The IHRC and IHRC Archives: 1965 to Present
When the Immigration History Research Center was five years old, Director Rudolph J. Vecoli heralded the establishment of the center and what was then called the “Immigrant Archives” collections at the University of Minnesota. The IHRC’s purpose is simple, yet profound: “to recover the full-bodied humanity of immigrants” and to explain the impact of immigration upon the United States.
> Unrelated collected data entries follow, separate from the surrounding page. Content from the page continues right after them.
Computed values

Q: What does HSE give for monoclinic Co<sub>3</sub>PdGe<sub>4</sub> (No. 12)?
A: The enthalpy of formation is 0.0 eV atom⁻¹.

Q: What does GGA-PBEsol give for orthorhombic MgAgZn<sub>2</sub>Se<sub>4</sub> (No. 40)?
A: The volume per atom is 24 Å³/atom.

Simulation summary

Within DFT (r2SCAN), tetragonal Mg2ZnO3 [P4/nmm] (+1.5% axial strain in the [100] direction) is found to have an energy relative to the unstrained cell of 1.765 meV/atom and a uniaxial stress, positive in tension of 4.136 GPa.
Within hybrid DFT (HSE06), orthorhombic TiV2RuN2 [Imm2] is found to have a volume of 11 Å³ per atom.
Within DFT (r2SCAN), TiRhCoNi [Pmmm] is found to have a net moment of 0.4 μB per atom.
Within DFT-PBEsol, TiCoAuGa [I-4m2] (at 4 GPa) is found to have a lowest optical phonon at the zone centre (negative if imaginary) of 125.9 cm⁻¹.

First-principles data

Q: What does CCSD(T)//ωB97X-D3(BJ) give for the gas-phase ion-pair formation e⁻ + InH2(NMe2) → InH2⁺ + NMe2⁻ + e⁻ (remark: not checked against measurements)?
A: The thermochemical threshold energy at 0 K is 8.98 eV.

Q: What does harmonic transition-state theory on RPBE//rev-vdW-DF2 give for conversion of the ring species cyclo[CH₂CH₂CH₂CH₂CH₂]* to cyclo[CH₂CH₂CH₂CH₂CH]* with release of H* onto Ru(0001) (remark: the reactant is unbound in this method, so this means little)?
A: The log10 of the forward rate constant in s⁻¹ (200 °C) is 5.0, the log10 of the forward rate constant in s⁻¹ (300 °C) is 6.3 and the log10 of the forward rate constant in s⁻¹ (400 °C) is 7.3.

Task: estimate the r²SCAN+rVV10 result for pyrrole adsorbed on amorphous SiO2 with 4.1 OH per nm² (coverage 0.69 per nm², intact) (remark: this method missed its lab check; one small patch, and a learned potential made the glass; the surface is metastable, as it has a lower form).
Answer: adsorption energy (negative if bound) -0.77 eV

Q: What does HSE06 on r²SCAN geometries give for an In atom (neighbours O at 2.04, 2.07, 2.15 and 2.16 Å; nearest metal Ga at 3.10 Å; 2.19 Å from the defect) at an O vacancy (charge +1; the missing O was bonded to 2 In and 1 Ga; nearest metals In at 2.0 Å, In at 2.2 Å, Ga at 2.8 Å, Zn at 3.8 Å and Zn at 4.0 Å) in low-density amorphous InGaZnO₄ (5.53 g/cm³) (remark: not checked against measurements; a learned potential made the glass; this method's Ga and In couplings were 30 to 70% too small in two measured radicals; the isotropic part lacks core polarization; this form is never the stable one in HSE06)?
A: The isotropic ¹¹⁵In hyperfine coupling is 696 MHz, the principal ¹¹⁵In hyperfine value (smallest in size) is 655 MHz, the principal ¹¹⁵In hyperfine value (middle in size) is 662 MHz and the principal ¹¹⁵In hyperfine value (largest in size) is 773 MHz.

Q: What does PBE0-D3(BJ)//ωB97X-D3(BJ) give for the reaction MnBr(CO)(g) + e⁻ → MnBr(g) + CO⁺(g) + 2e⁻ (remark: not checked against measurements)?
A: The thermochemical threshold energy at 0 K is 14.72 eV.

Task: estimate the PBE0-D3(BJ)//ωB97X-D3(BJ) result for the gas-phase dissociative electron attachment e⁻ + GeMe3(NSi2H6) → GeMe2(NSi2H6) + CH3⁻ (remark: not checked against measurements).
Answer: thermochemical threshold energy at 0 K 3.40 eV

Task: estimate the LAK on r²SCAN geometries result for an In atom (bonded to 5 O; 3.87 Å from the defect) at an O vacancy holding one H (charge +1; as H on metal; the missing O was bonded to 2 In, 1 Ga and 1 Zn; nearest metals Ga at 1.7 Å, In at 2.1 Å, In at 2.6 Å, Zn at 2.6 Å and Ga at 3.7 Å) in amorphous InGaZnO_x (In/Ga/Zn molar ratio 1/3/2) (remark: such values missed their lab check, which had only other elements; a learned potential made the glass).
Answer: quadrupole coupling C_Q of ¹¹⁵In -238 MHz

Task: estimate the CCSD(T)//ωB97X-D3(BJ) result for the gas-phase dissociation Te(vinyl)Cl → TeCl + C2H3 (remark: not checked against measurements).
Answer: bond dissociation energy at 0 K 2.60 eV

Q: What does HISS + transition-state theory with a kT/h prefactor give for regular Al–O bond near the interface between amorphous InGa₃Zn₂O₈ and amorphous Al₂O₃ on top of it (1.9 Å into the amorphous Al2O3 from interface 1, total charge 0, reaction: Al-O + H2 → Al-H + H-O) (remark: one path at one site in one model; not checked against measurements)?
A: The log10 of the zero-point-corrected forward rate per second (at 125 °C) is 2.4 and the log10 of the zero-point-corrected forward rate per second (at 400 °C) is 6.9.

Q: What does transition-state theory with Eckart tunneling on PBE0-D3(BJ)//ωB97X-D3(BJ) give for the gas-phase abstraction Sc(MeCp)3 + H → Sc(cyclo[C(CH2)CHCHCHCH])(MeCp)2 + H2 (remark: not checked against measurements)?
A: The log10 of the rate constant in cm³ molecule⁻¹ s⁻¹ (100 °C, high-pressure limit) is -12.7, the log10 of the rate constant in cm³ molecule⁻¹ s⁻¹ (200 °C, high-pressure limit) is -12.4, the log10 of the rate constant in cm³ molecule⁻¹ s⁻¹ (300 °C, high-pressure limit) is -12.1 and the log10 of the rate constant in cm³ molecule⁻¹ s⁻¹ (400 °C, high-pressure limit) is -11.9.

Q: What does CCSD(T)//ωB97X-D3(BJ) give for the gas-phase dissociative ionization e⁻ + InMe(NMe2) → In(NMe2)⁺ + CH3 + 2 e⁻ (remark: not checked against measurements)?
A: The thermochemical threshold energy at 0 K is 7.70 eV.

Q: What does r²SCAN+rVV10 give for HCl/a-HfO₂ (coverage 5.0 nm⁻², clean starting surface) (1.20 nm² cell) (remark: a rebuilt layer, which a real surface needn't reach; one patch of a glass that a learned potential made)?
A: The mean Bader charge before the modification (surface O bonded to 1 H of the added atoms) is -1.31 e, the mean Bader charge after the modification (surface O bonded to 1 H of the added atoms) is -1.32 e, the mean length of the intact back bonds to Hf before the modification (surface O bonded to 1 H of the added atoms) is 2.116 Å and the mean length of the intact back bonds to Hf after the modification (surface O bonded to 1 H of the added atoms) is 2.294 Å.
DFT results

the reaction AlI2* + CuI* → AlI3* + Cu* on Al-terminated θ-CuAl2(001)
functional: r2SCAN+rVV10//rev-vdW-DF2
remark: this method puts whole depositions too far uphill; the surface itself rearranges
reaction energy with each species adsorbed separately: 0.28 eV

amorphous indium gallium zinc oxide with an atomic ratio of In:Ga:Zn = 1:3:2, Zn atom (bonded to 4 O; 3.38 Å from the defect) at interstitial H (charge -1; as a hydroxyl; nearest metals Ga at 2.4 Å, In at 2.7 Å, In at 2.8 Å, Ga at 3.1 Å and Zn at 3.4 Å)
functional: DFT (r2SCAN)
remark: such values missed their lab check; a learned potential made the glass; metals trap two of the electrons, and in HSE06 such forms are almost never as stable as charge +1
⁶⁷Zn C_Q: 40.5 MHz
asymmetry parameter η of the electric field gradient tensor: 0.60

reaction SiF3(NCO)(g) → SiF2(NCO)(g) + F(g)
functional: B2GP-PLYP-D3(BJ)//ωB97X-D3(BJ)
remark: not checked against measurements
BDE(0 K): 6.94 eV

zinc monoxide, Fe atom occupying a Zn lattice site (Fe_Zn), charge +1, spin 5/2, about C3v symmetry, nucleus: Zn with 4 O at 1.95 to 2.03 Å, 3.26 Å from the atom with the most spin, mean of 9 alike
functional: hybrid DFT (HSE06)
remark: the isotropic part lacks core polarization
⁶⁷Zn Fermi contact parameter a: 0.42 MHz
axial hyperfine parameter b(⁶⁷Zn) (where A∥ = a + 2b): 0.20 MHz

InGaZnO4 (R3m) with Si on 4% of the In sites (4.9×10²⁰ cm⁻³), crystal with Ga and Zn in separate layers, periodic array of neutral dopants, at the undoped r2SCAN lattice, no spin-orbit coupling
functional: TASK on r2SCAN geometries
remark: not checked against measurements
penetration of the Fermi level into the rigid conduction band of the undoped host filled with as many electrons: 0.714 eV
rigid-band DOS at E_F of the host at the same n-type carrier concentration: 1.2e+21 per eV per cm³

octafluorocyclobutane adsorbed on α-cristobalite SiO2(101) with 4.9 single silanols per nm², not dissociated, surface concentration 0.61E14 cm-2
functional: HSE06-D3//r2SCAN+rVV10
remark: the same calculation in r2SCAN+rVV10 missed its lab check
adsorption energy (negative if bound): -0.34 eV

adsorbate-free Ir (111) facet, C atom (bonded to 3 H and C; one of 2 alike) of intact adsorbed acetone, coverage = 0.98/nm2
functional: PBEsol ΔSCF on r2SCAN+rVV10 geometries
C 1s core-electron binding energy (CEBE) from E_F on a scale anchored to one measured line: 284.62 eV

monoclinic hafnium dioxide (space group P2_1/c), Re atom occupying a Hf lattice site (Re_Hf), μ_tot(q = +2) = 1 μB, μ_tot(q = +1) = 2 μB
functional: hybrid DFT (HSE06)
remark: the host also self-traps holes; such values missed their lab check
0 K emission peak width (FWHM) for capture of a VBM hole by the +1 charge state: 0.50 eV

perovskite (SrTiO3)_4 cell with La occupying 2 of the Sr positions and 1 more left vacant, lowest arrangement found, stress-free, space group Amm2, pseudocubic axes a ≤ b ≤ c
functional: DFT (LDA)
remark: the same calculation in PBEsol on the r2SCAN+rVV10 structure missed its lab check
aa component of the electronic dielectric tensor: 6.41
ε_∞ along b: 6.41
electronic (ion-clamped) permittivity along c: 6.32

bare Mo(110) versus α-cristobalite SiO2(101) with 4.9 Si-H per nm², initial uptake of MoCl5 after the inhibitor (dimethylamino)trimethylsilane (100 Pa; a full layer wherever it stays), precursor partial pressure 10 Pa
functional: transition-state theory on optB88-vdW//r2SCAN+rVV10 (no better than guessing on published processes)
remark: r2SCAN+rVV10 missed its lab check on sticking probabilities; first steps on ideal surfaces, not a film's selectivity; the limits are for a further step that takes 1 s or no time; this approach missed its lab check on selectivity; uptake on Mo(110) may be too high
lower limit of log10 of the uptake rate on Mo(110) over that on H-terminated cristobalite (250 °C): 8.5
lower limit of log10 of the uptake rate on Mo(110) over that on H-terminated cristobalite (400 °C): 7.6
lower limit of log10 of the uptake rate on Mo(110) over that on H-terminated cristobalite (550 °C): 7
upper limit of log10 of the uptake rate on Mo(110) over that on H-terminated cristobalite (250 °C): 13.1
upper limit of log10 of the uptake rate on Mo(110) over that on H-terminated cristobalite (400 °C): 11.3
upper limit of log10 of the uptake rate on Mo(110) over that on H-terminated cristobalite (550 °C): 10.0

Si(100)-(2×1) with 0.5 ML NH2 and 0.5 ML H (one of each on every dimer, NH2 all on one side of the row), band of the Si-N stretch of NH bonded to Mo and Si (mixed with the Mo-N stretch of NH bonded to Mo and Si; motion of the slab's own bonds; one mode per cell) at the reacting site after the step N-H* + MoO2Cl2 → N-MoO2Cl* + HCl, A_cell = 1.2 nm²
functional: rev-vdW-DF2
remark: the product may have lower forms
harmonic frequency: 574 1/cm

abstraction reaction GaF3 + CH3 → GaF2 + CH3F in the gas phase
functional: CCSD(T)//ωB97X-D3(BJ)
remark: the same calculation in ωB97M-V missed its lab check on activation energies; a large T1 diagnostic; its basis overbinds saddles with such heavy atoms, so the barrier is probably too low
Δ‡H at 298 K (doublet PES, referenced to separated reactants): 132.8 kJ/mol

the aqueous oxidation of the Si-B bond of SiH2(OH)-BH3⁻ (a cluster model of boron-doped silicon) by HO2⁻, 3 further explicit waters, etchant at 1 mol/L, an alternative to the lowest path found, multistep oxidation
functional: ωB97M-V/C-PCM//B3LYP-D4
remark: this method missed its lab check; continuum solvation is poor at so high a charge
Gibbs energy of activation at 25 °C taken as the largest increase from the reactants or any preceding minimum: 89.0 kJ/mol

cobalt monoaluminide (space group Pm-3m), substrate-free layer, 0.8 nm thick, parallel to the (110) plane, 4-atomic-layer-thick film
functional: DFT-PBEsol
remark: this method missed its lab check on elements' work functions
work function: 4.95 eV

tetragonal P42/nmc phase of Hf0.5Zr0.5O2 with W substituting on 12.5% of the cation sublattice, charge-balanced by vacancies on 6.25% of the cation sites, zero external stress, random alloy modelled by one Zr14Hf12W4O64 SQS
functional: r2SCAN+rVV10
remark: the tetragonal cell is distorted, and is tetragonal only on average
average Born effective charge of W: 6.60 e
average Born effective charge of Hf: 5.33 e
average Born effective charge of Zr: 5.39 e
average Born effective charge of O: -2.59 e

the reaction CNH2* → NH2* + C* on Ni/Si-terminated NiSi(111)
functional: r2SCAN+rVV10//rev-vdW-DF2
remark: the same calculation in rev-vdW-DF2 missed its lab check
energy barrier for the surface reaction from the adsorbed initial state: 0.91 eV

gas-phase dissociative ionization e⁻ + Mo(MeCp)(CO) → Mo(CO)⁺ + MeCp + 2 e⁻
functional: PBE0-D3(BJ)//ωB97X-D3(BJ)
remark: not checked against measurements; a ground state's spin is unsure
thermochemical reaction threshold ΔE(0 K): 10.40 eV

gas-phase reaction SiCl(CH3)3 → SiCl(CH3)2 + CH3
functional: a collision-limit estimate on ωB97M(2)//PBE0-D3(BJ) with Lindemann falloff
remark: not checked against measurements
log10 of the upper-bound first-order rate constant (s⁻¹) at 300 °C under 100 Pa of N2: -17.0

polar orthorhombic (space group No. 29) HfO2 with Ca on 3.12% of cation sites, compensating V_O on 1.56% and uncompensated V_O on 1.56% of O sites, zero external stress, random alloy modelled by one Hf31CaO62 SQS
functional: r2SCAN+rVV10
unit-cell volume per cation site: 33.18 Å3
mean polar shift of the anions from ideal fluorite positions: 0.279 Å

Ti_Hf at the 180° domain wall on (100) in polar orthorhombic HfO2 (space group Pca2_1), tetragonal mode preserved across the wall, polar layers in registry, charge state 0, defect at (0, 0, 0) in the nonpolar parent cell, one defect per 51 Å² of wall
functional: LDA on r2SCAN+rVV10 geometries
remark: not checked against measurements; the fixed cell favours places midway through a step
defect-to-DW binding energy (positive means attraction): 0.139 eV

amorphous gallium zinc oxide with an atomic Ga:Zn ratio of 1:1, O atom (bonded to 3 Zn; 2.57 Å from the defect) at interstitial H (charge -1; as H on metal; nearest metals Zn at 1.7 Å, Zn at 1.9 Å, Zn at 2.3 Å, Zn at 2.8 Å and Zn at 3.0 Å)
functional: DFT (r2SCAN)
remark: not checked against measurements; a learned potential made the glass; usually not the lowest form at this charge; includes a lasting rearrangement of the glass; without the cell's charged background, about 0.2 eV higher per unit of positive charge; with the core hole its sign may differ
O 1s binding energy shift without final-state effects, relative to the O average in the defect-free film: -0.61 eV
O 1s binding energy shift in the initial-state approximation, relative to the same atom without the defect: -0.20 eV

zincblende GaN with 50% Y cation substitution, zero external stress, random alloy modelled by one Ga24Y24N48 SQS
functional: HSE06 on r2SCAN+rVV10 geometries
remark: not checked against measurements
total energy relative to the wurtzite structure: 138.6 meV per formula unit

amorphous In-Ga-Zn oxide (In:Ga:Zn = 5:1:6), Zn atom (neighbours O at 1.89, 1.95 and 2.05 Å; H at 1.67 Å; nearest metal In at 2.91 Å; 1.67 Å from the defect) at interstitial H (charge -1; as H on metal; nearest metals Zn at 1.7 Å, Zn at 1.8 Å, In at 2.6 Å, In at 2.9 Å and Ga at 3.0 Å)
functional: DFT (r2SCAN)
remark: not checked against measurements; a learned potential made the glass; usually not the lowest form at this charge; without the cell's charged background, about 0.2 eV higher per unit of positive charge; with the core hole its sign may differ
Zn 1s binding energy shift without final-state effects, relative to the Zn average in the defect-free film: 0.43 eV
Zn 1s binding energy shift in the initial-state approximation, relative to the same atom without the defect: 0.18 eV

(21-34) twin interface in hcp Ru
functional: DFT (r2SCAN)
minimum Ru-Ru distance: 2.41 Å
First-principles data

Within r²SCAN, rhombohedral LiSn in R-3 is found to have a D_calc of 4.28 g/cm³, an E_compound − E_competing phases of 16 meV atom⁻¹ and an atomization energy per atom of 2.73 eV atom⁻¹.

Within r2SCAN+U, monoclinic MoO6Sr2Y in C2/m is found to have a D_calc of 5.42 g/cm³ and an E_compound − E_competing phases of 0 meV atom⁻¹.

NbB12 in Fm-3m was studied in PBE, where its D_calc equals 3.72 g/cm³, its E_compound − E_competing phases equals 130 meV atom⁻¹, its atomization energy per atom equals 6.34 eV atom⁻¹ and its total DOS at the Fermi energy equals 0.13 per eV per atom.

Within r2SCAN+D4, LiOH·3H2O in Pm is found to have a D_calc of 1.66 g/cm³.

Measurements on Fe2TiO5 (C2/c) find a density of 4.81 g/cm³ (monoclinic, V3O5 type, single crystal, directly measured density, not X-ray). Fe2TiO5 in C2/c was studied in r2SCAN+U, where its D_calc equals 4.74 g/cm³ and its E_compound − E_competing phases equals 32 meV atom⁻¹.

Within r²SCAN, tetragonal Al2BaGeSi in I4mm is found to have a D_calc of 4.13 g/cm³, an E_compound − E_competing phases of 11 meV atom⁻¹, an atomization energy per atom of 3.97 eV atom⁻¹ and a total DOS at the Fermi energy of 0.20 per eV per atom.

Within r2SCAN+rVV10, Li7N2Br in R-3m is found to have a D_calc of 2.09 g/cm³, an E_compound − E_competing phases of 5 meV atom⁻¹ and an atomization energy per atom of 2.96 eV atom⁻¹.

GdAuAl in Pnma was studied in r²SCAN, where its D_calc equals 9.97 g/cm³, its E_compound − E_competing phases equals -36 meV atom⁻¹, its atomization energy per atom equals 4.50 eV atom⁻¹ and its total DOS at the Fermi energy equals 0.48 per eV per atom.

trigonal Al4Ga2O9 in P-3c1 was studied in r²SCAN, where its D_calc equals 4.88 g/cm³, its E_compound − E_competing phases equals 14 meV atom⁻¹ and its atomization energy per atom equals 5.93 eV atom⁻¹.

Within r2SCAN+U, orthorhombic Co2As2O7 (cobalt pyroarsenate) in Amm2 is found to have a D_calc of 4.26 g/cm³.

Experimentally, F6MnPt (R-3) has a density of 5.64 g/cm³ (LiSbF6 type, powder). rhombohedral F6MnPt in R-3 was studied in PBE, where its D_calc equals 5.16 g/cm³, its E_compound − E_competing phases equals 20 meV atom⁻¹ and its atomization energy per atom equals 3.84 eV atom⁻¹.

Within PBE, Rb2KInF6 in Fm-3m is found to have a D_calc of 3.62 g/cm³, an E_compound − E_competing phases of 16 meV atom⁻¹ and an atomization energy per atom of 3.89 eV atom⁻¹.

orthorhombic Al4Ba7Ge9 in Fmm2 was studied in r²SCAN, where its D_calc equals 4.91 g/cm³, its E_compound − E_competing phases equals 2 meV atom⁻¹, its atomization energy per atom equals 3.80 eV atom⁻¹ and its total DOS at the Fermi energy equals 0.37 per eV per atom.

cubic Cl3La2P in Pn-3m was studied in r2SCAN+rVV10, where its D_calc equals 4.25 g/cm³, its E_compound − E_competing phases equals 220 meV atom⁻¹ and its atomization energy per atom equals 4.96 eV atom⁻¹.

MnAs2 in Pa-3 was studied in r²SCAN, where its D_calc equals 6.10 g/cm³, its E_compound − E_competing phases equals 46 meV atom⁻¹, its atomization energy per atom equals 3.24 eV atom⁻¹ and its total DOS at the Fermi energy equals 0.17 per eV per atom.

Within r2SCAN+rVV10, CuFeI4 in I-42m is found to have a D_calc of 5.06 g/cm³, an E_compound − E_competing phases of 24 meV atom⁻¹ and an atomization energy per atom of 2.77 eV atom⁻¹.

monoclinic B2LaN3 in Cm was studied in r²SCAN, where its D_calc equals 4.93 g/cm³ and its atomization energy per atom equals 6.60 eV atom⁻¹.

hexagonal C2TaW in P6_3/mmc was studied in r²SCAN, where its D_calc equals 14.82 g/cm³, its E_compound − E_competing phases equals 77 meV atom⁻¹, its atomization energy per atom equals 8.14 eV atom⁻¹ and its total DOS at the Fermi energy equals 0.17 per eV per atom.

trigonal CaMn2P2 in P-3m1 was studied in r²SCAN, where its D_calc equals 3.61 g/cm³, its E_compound − E_competing phases equals -143 meV atom⁻¹ and its atomization energy per atom equals 4.05 eV atom⁻¹.

cryolite-type sodium hexafluoronickelate(III) was studied in r2SCAN+U, where its D_calc equals 3.38 g/cm³ and its E_compound − E_competing phases equals -5 meV atom⁻¹.

orthorhombic O4S3Y4 in Amm2 was studied in r²SCAN, where its D_calc equals 4.61 g/cm³, its E_compound − E_competing phases equals 27 meV atom⁻¹ and its atomization energy per atom equals 6.51 eV atom⁻¹.

hexagonal Al2CeIr3 in P6/mmm was studied in PBE, where its D_calc equals 12.25 g/cm³, its E_compound − E_competing phases equals 67 meV atom⁻¹, its atomization energy per atom equals 6.35 eV atom⁻¹ and its total DOS at the Fermi energy equals 1.07 per eV per atom.

When B2O3 (amorphous) is measured, the density is 1.843 g/cm³. When B2O3 (phase not stated) is measured, the cohesive energy is 3145.7 kJ/mol (298 K, enthalpy of atomisation at 298.15 K). cubic B2O3 (boron oxide) in I2_13 was studied in PBE, where its D_calc equals 1.40 g/cm³ and its atomization energy per atom equals 6.74 eV atom⁻¹.

Within r2SCAN+rVV10, trigonal Mg4S5Zn in P3m1 is found to have a D_calc of 2.96 g/cm³, an E_compound − E_competing phases of 69 meV atom⁻¹ and an atomization energy per atom of 3.92 eV atom⁻¹.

What Does it Mean to be American
Fifty years later, the need to continue to document, preserve, and study immigration in the past and present remains vitally important. In the last half-century, immigrants have helped change the face of America. In 2011, the immigrant population in the country was at a historic high of 40.4 million people, or around 13 percent of the total US population. They are settling in places that have traditionally welcomed immigrants like New York City, Chicago, Miami, and Los Angeles, as well as in other cities and areas where such large-scale immigration is new: Atlanta, Dallas, Minneapolis-St. Paul, and Las Vegas. Immigrants and their children are changing what it means to be American.
Preserving History for Future Generations
In 2015, the IHRC and IHRC Archives celebrated their 50th anniversary. Much has changed since the IHRC and IHRC Archives were located in a warehouse on Berry Street in Saint Paul. We have a new building and we use new technologies and methodologies. Both the nature of immigration and immigration scholarship has changed, however, much has stayed the same. We continue to work with immigrant and refugee communities to preserve their histories for future generations. We continue to host national and international researchers to share and discuss their research with us. We organize lectures, workshops, symposia, exhibits, and conferences. We teach students, teachers, and community members about immigration in the past and present.
As immigration continues to be one of the most significant national and international issues of our time, we’re ready to continue our important work for the next 50 years.